Let me start off by saying that like all of you here, my sympathies are overwhelmingly with those who've lost people to the drug crisis.
However, I want to talk about a different aspect of this problem.
A few months ago, I was in a downtown bar here in Ottawa—not that I do that very often. One of the colleagues I met up with was assaulted as he was going to the bar. Another one was threatened. Also, within about a month of that, I was returning down Wellington Street from downtown, from the Rideau Centre. My son, who is 15, was coming after me. It was nighttime, and there was someone out in the middle of the street yelling, screaming and accosting cars. I spoke to the parliamentary police and told this to them. They said that he's someone they know and not to worry about him. My son didn't know that, so I waited for him. I didn't want him to have to face some crazy person accosting him in the street.
There is certainly the perception among a lot of Canadians that a lot of downtown cores are out of control. Certainly there's also the perception that around places like safe supply and safe injection sites, things are worse—that there are people openly stoned in the street and getting CPR performed on them in the street, or that there are needles and excrement in the street.

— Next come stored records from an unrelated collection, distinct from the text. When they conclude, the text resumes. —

K4Ni7Ge2 (R-3m)

The starting structure is that of K4Au7Ge2 (R-3m), with Au replaced by Ni.

Method
VASP relaxed the atoms and the lattice in PBE, with PBE PAW potentials (K_sv, Ni_pv, Ge_d), a 520 eV cutoff, Gaussian smearing of 0.1 eV and 5×5×5 k-points along the computed cell's own vectors. The spins are collinear and spin–orbit coupling is left out, so no moment has an orbital part. An atom's moment is the part within a sphere round it, so the atoms' moments needn't add up to the cell's. In a test, such moments on V to Ni lay typically 0.2 to 0.4 μB from measured ordered moments. In a test, a search of spin orders like the one below ended with antiparallel spins for three in four known antiferromagnets, and with parallel ones for seven in eight ferromagnets.

Computing times, on virtual CPUs of a shared server
Method | k-points | Work | Runs | Total CPU time
PBE (VASP) | 5×5×5 | 1 cell of 13 atoms, relaxed | 6 | 15 h
A total includes any relaxation, mostly from another method's geometry, and further runs for band edges, spin states, other properties or references, whose cells and meshes can differ.

The PBE formation energy is against the pure elements, each relaxed by the same method, and has no fitted corrections. In a test on known compounds, such values lay typically 0.05 eV per atom from measured enthalpies, and over 0.18 in one case of ten.

Structure
The crystal is trigonal (R-3m). Its 13-atom cell in POSCAR format:
K4Ni7Ge2
1.0
2.8802 4.9886 0
-2.8802 4.9886 0
0 -3.3258 9.1533
K Ni Ge
4 7 2
Direct
0.6865 0.6865 0.0596
0.3135 0.3135 0.9404
0.8134 0.8134 0.4401
0.1866 0.1866 0.5599
0 0 0
0.2102 0.2102 0.2237
0.2102 0.8034 0.2237
0.8034 0.2102 0.2237
0.1966 0.7898 0.7763
0.7898 0.7898 0.7763
0.7898 0.1966 0.7763
0.5476 0.5476 0.6429
0.4524 0.4524 0.3571

Spin moments in μB, in the same order of atoms:
PBE: 0.00 0.00 0.00 0.00 0.58 0.25 0.25 0.25 0.25 0.25 0.25 −0.01 −0.01

Results
Property | Method and value
Net spin moment of the 13-atom cell | PBE gives 1.93 μB
Formation energy | PBE gives 0.253 eV/atom
Volume | PBE gives 20.23 Å³ per atom

In PBE the state given has parallel spins, and no gap or one of under 0.1 eV. Its spins started with sizes of 1.5 μB on Ni. The crystal was first relaxed from a start with parallel spins, and two other patterns of signs were then tried at that geometry. The first state is the one given. The nearest other had antiparallel spins that cancel, and lay within 1 meV per atom of Ni of it, above or below. So small a difference leaves the true order open. The relaxation kept the symmetry of the atoms and their starting spins. Any distortions of under 0.02 Å were then averaged out.

As the formation energy is positive, the crystal is unstable against its elements in this method.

Hf5ZrO3 (P31m)

This crystal was derived from Ti2O (P-3m1) by replacing 16.7% of the Ti by Zr in an ordered pattern, then replacing Ti by Ag, then replacing Ag by Hf.

Method
Structure relaxed by r2SCAN in our DFT code. Relaxed separately: the hybrid HSE06 (our DFT code), PBEsol (our DFT code) and the machine-learned potential PET-OMat-S.

Computing times, on virtual CPUs of a shared AMD EPYC server
Method | k-points | One run
r2SCAN (our DFT code) | 6×7×7 | 74 s on 1 CPU
r2SCAN (VASP) | 6×7×7 | not given
PBEsol (our DFT code) | 6×7×7 | 51 s on 1 CPU
r2SCAN (our DFT code, second run) | 6×7×7 | 68 s on 1 CPU
HSE06 (our DFT code) | 6×7×7 | 3.7 min on 8 CPUs
PET-OMat-S | n/a | under 1 s on 1 CPU
One run is the wall time to compute the 9-atom cell from scratch, at fixed geometry with those k-points, plus any analysis of its bands, orbitals and charges, which differs between methods.

HSE06 tends to make a metal's bands too wide and its moments too large, so a GGA is often nearer to measurement. The density of states is a broadened average over interpolated bands, and can be 20% or more from the value at the Fermi level itself.

Properties
Formation energy (eV/atom): r2SCAN gives −1.865, HSE06 gives −1.773, PBEsol gives −1.790
Volume per atom (Å³): r2SCAN gives 15.43, HSE06 gives 15.43, PBEsol gives 15.15, PET-OMat-S gives 15.57
Bulk modulus (GPa): HSE06 gives 185, PBEsol gives 187, PET-OMat-S gives 154
Density of states at E_F (states/eV per atom): r2SCAN gives 0.23, HSE06 gives 0.20, PBEsol gives 0.26
Shear modulus (GPa): HSE06 gives 116, PBEsol gives 107, PET-OMat-S gives 78
Debye temperature from elasticity (K): HSE06 gives 406, PBEsol gives 390, PET-OMat-S gives 335

It has no band gap in r2SCAN, and the states at the Fermi level are mainly Hf d. It has none in HSE06 either.

Stability
At 0 K, r2SCAN finds no imaginary vibration at the zone centre.

Structure
The crystal is trigonal (P31m). Its primitive cell in extended XYZ format, in Å:
9
Lattice="0 0 -5.1775 4.8196 2.7826 0 4.8196 -2.7826 0" pbc="T T T"
O 4.82 2.735 -0.006
O 3.172 0.024 -0.006
O 6.467 0.024 -0.006
Zr 4.82 -0.928 -3.821
Hf 3.213 1.855 -3.781
Hf 1.607 -0.928 -3.781
Hf 6.423 -1.853 -1.377
Hf 4.82 0.923 -1.377
Hf 3.217 -1.853 -1.377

Monoclinic PtNiTe4 from first principles

PtNiTe4 was built from PtNiS4 (P2/m) by replacing S by Te.

How was it computed?
r2SCAN+D3(BJ): meta-GGA DFT (our DFT code), gave the structure
HSE06+D3(BJ): hybrid DFT (our DFT code), relaxed for itself
rVV10: plane-wave DFT (our DFT code), relaxed for itself

Computing times, on virtual CPUs of a shared AMD EPYC server
Method | k-points | One run
r2SCAN+D3(BJ) (our DFT code) | 6×10×7 | 2 min on 1 CPU
r2SCAN+D3(BJ) (VASP) | 6×10×7 | not given
rVV10 (our DFT code) | 6×10×7 | 78 s on 1 CPU
OFR2 (VASP) | 6×10×7 | not given
r2SCAN+rVV10 (VASP) | 6×10×7 | not given
M06-SX (VASP) | 3×6×4 | not given
HSE06+D3(BJ) (our DFT code) | 5×8×6 | 74 s on 4 CPUs
PBEsol+DMFT (w2dynamics) | 10×6×6 | not given
One run is the wall time to compute the 6-atom cell from scratch, at fixed geometry with those k-points, plus any analysis of its bands, orbitals and charges, which differs between methods. DMFT's k-points and times are for primitive cells, which can have fewer atoms, and one run covers its bands and all the iterations of its loop.

The properties listed below are for a state with no moment on Ni. HSE06+D3(BJ) (our DFT code): In tests on layered crystals, this functional made a layer's own lattice about 1% too small, and put the layers about 3% too close. HSE06+D3(BJ) tends to make a metal's bands too wide and its moments too large, so a GGA is often nearer to measurement. The density of states is a broadened average over interpolated bands, and can be 20% or more from the value at the Fermi level itself.

Where are the atoms?
Monoclinic, P2/m (No. 10), with a = 5.264 Å, b = 3.944 Å, c = 6.841 Å, β = 90.3°
Te 2m (0.261, 0, 0.326), 2n (0.753, 1/2, 0.156)
Ni 1a (0, 0, 0)
Pt 1f (0, 1/2, 1/2)

What does the calculation predict?
Property | r2SCAN+D3(BJ) | HSE06+D3(BJ) | rVV10
Formation energy (eV/atom) | −0.327 | −0.416 | −0.254
Volume per atom (Å³) | 23.67 | 22.06 | 25.35
Bulk modulus (GPa) | n/a | n/a | 53
Density of states at E_F (states/eV per atom) | 0.47 | 0.39 | 0.53
Shear modulus (GPa) | n/a | n/a | 27
Highest phonon at Γ (cm⁻¹) | 216 | 239 | 194

It has no band gap in r2SCAN+D3(BJ), and the states at the Fermi level are mainly Te p and Ni d. It has none in HSE06+D3(BJ) either. Dynamical mean-field theory (PBEsol+DMFT in w2dynamics; U = 8.9 eV and J = 0.93 eV on Ni d; a static U of 2 eV on Te p) describes the paramagnet at 600 K. Such results depend on U and J, and some true Mott insulators stay metals. The paramagnet is a Fermi liquid. It has a mass enhancement of 1.0 and no large unscreened d moment.

What is known of its stability?
At 0 K, r2SCAN+D3(BJ) finds no imaginary vibration at the zone centre.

Magnetic moments of TiMn2As (I41/amd)

The starting structure is that of TiCu2P (I41/amd), with Cu replaced by Mn, and P replaced by As.

VASP relaxed the atoms and the lattice in PBE, with PBE PAW potentials (Ti_pv, Mn_pv, As), a 520 eV cutoff, Gaussian smearing of 0.1 eV and 7×7×7 k-points along the computed cell's own vectors. The spins are collinear and spin–orbit coupling is left out, so no moment has an orbital part. An atom's moment is the part within a sphere round it, so the atoms' moments needn't add up to the cell's. In a test, a search of spin orders like the one below ended with antiparallel spins for three in four known antiferromagnets, and with parallel ones for seven in eight ferromagnets.

Computing times, on virtual CPUs of a shared Intel Xeon server
Method | k-points | Work | Runs | Total CPU time
PBE (VASP) | 7×7×7 | 1 cell of 16 atoms, relaxed | 5 | 5.8 h
A total includes any relaxation, mostly from another method's geometry, and further runs for band edges, spin states, other properties or references, whose cells and meshes can differ.

The PBE formation energy is against the pure elements, each relaxed by the same method, and has no fitted corrections. In a test on known compounds, such values lay typically 0.05 eV per atom from measured enthalpies, and over 0.18 in one case of ten. It doesn't show whether the crystal is stable against other compounds.

The crystal is tetragonal, I41/amd (No. 141, origin choice 1), with a = 3.666 Å, c = 31.569 Å. These and the sites are of the conventional cell, and the computed one has 16 atoms.

Element | Site | Position | Spin moment in PBE (μB)
Ti | 8e | 0, 0, 0.2843 | 0.00
Mn | 8e | 0, 0, 0.1007 | 0.01
Mn | 8e | 0, 0, 0.3985 | −0.01
As | 8e | 0, 0, 0.2009 | 0.00

Net spin moment of the 16-atom cell: PBE gives 0.00 μB
Formation energy: PBE gives −0.497 eV/atom
Volume: PBE gives 13.26 Å³ per atom

In PBE the state given has no atom with a moment of 0.1 μB or more, and no gap or one of under 0.1 eV. Its spins started with sizes of 4 μB on Mn. The crystal was first relaxed from a start with parallel spins, and two other patterns of signs were then tried at that geometry. The first state is the one given. The nearest other had antiparallel spins that cancel, and lay within 1 meV per atom of Mn of it, above or below. So small a difference leaves the true order open. The relaxation kept the symmetry of the atoms and their starting spins. Any distortions of under 0.02 Å were then averaged out.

Mg2AlSi2 (Immm)

Mg2AlSi2 was built from Sc2AlSi2 (Immm) by replacing Sc by Mg.

How was it computed?
r2SCAN: meta-GGA DFT (our DFT code), gave the structure
PBEsol: plane-wave DFT (our DFT code), relaxed for itself
MACE-MPA-0: machine-learned potential, relaxed for itself
GAM: plane-wave DFT (VASP), relaxed for itself

Computing times, on virtual CPUs of a shared AMD EPYC server
Method | k-points | One run
r2SCAN (our DFT code) | 12×12×12 | 79 s on 1 CPU
PBEsol (our DFT code) | 12×12×12 | 37 s on 1 CPU
GAM (VASP) | 12×12×12 | not given
r2SCAN+SOC (our DFT code) | 12×12×12 | 66 s on 2 CPUs
MACE-MPA-0 | n/a | under 1 s on 1 CPU
One run is the wall time to compute the 5-atom cell from scratch, at fixed geometry with those k-points, plus any analysis of its bands, orbitals and charges, which differs between methods.

GAM is a nonseparable gradient functional of the Minnesota family, made for molecules, including those with transition metals. The density of states is a broadened average over interpolated bands, and can be 20% or more from the value at the Fermi level itself.

What does the calculation predict?
Formation energy (eV/atom): r2SCAN gives 0.027, PBEsol gives −0.020, MACE-MPA-0 gives 0.033, GAM gives 0.269
Volume per atom (Å³): r2SCAN gives 17.95, PBEsol gives 17.90, MACE-MPA-0 gives 18.48, GAM gives 16.11
Bulk modulus (GPa): r2SCAN gives 73, PBEsol gives 69, MACE-MPA-0 gives 57
Density of states at E_F (states/eV per atom): r2SCAN gives 0.31, PBEsol gives 0.35, GAM gives 0.35
Shear modulus (GPa): r2SCAN gives 31, PBEsol gives 27, MACE-MPA-0 gives 17
Debye temperature from elasticity (K): r2SCAN gives 452, PBEsol gives 422, MACE-MPA-0 gives 344
Highest phonon at Γ (cm⁻¹): PBEsol gives 435, MACE-MPA-0 gives 327

It has no band gap in r2SCAN, and the states at the Fermi level are mainly Si p and Al p.

What is known of its stability?
At 0 K, PBEsol finds no imaginary vibration at the zone centre. In r2SCAN it is unstable against its elements.

Where are the atoms?
The crystal is orthorhombic, Immm (No. 71), with a = 3.958 Å, b = 5.546 Å, c = 8.178 Å. Its sites are Al 2b (1/2, 0, 0); Si 4g (0, 0.290, 0); Mg 4i (0, 0, 0.286).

One of the pillars of the Swiss approach to their drug problem is trying to decrease harm to society. I would note that this is not part of the Canadian approach. Does that need to be part of the approach?
I'm asking this of the representatives of the police out there: Do you agree that this is a problem? Do you agree that a lot of Canadians who aren't involved with drugs are increasingly unhappy with society in the downtown cores that are this way? Do you want to do more about this? If so, what do you need to better address this situation?
Let me start with the RCMP and then we'll go on from there.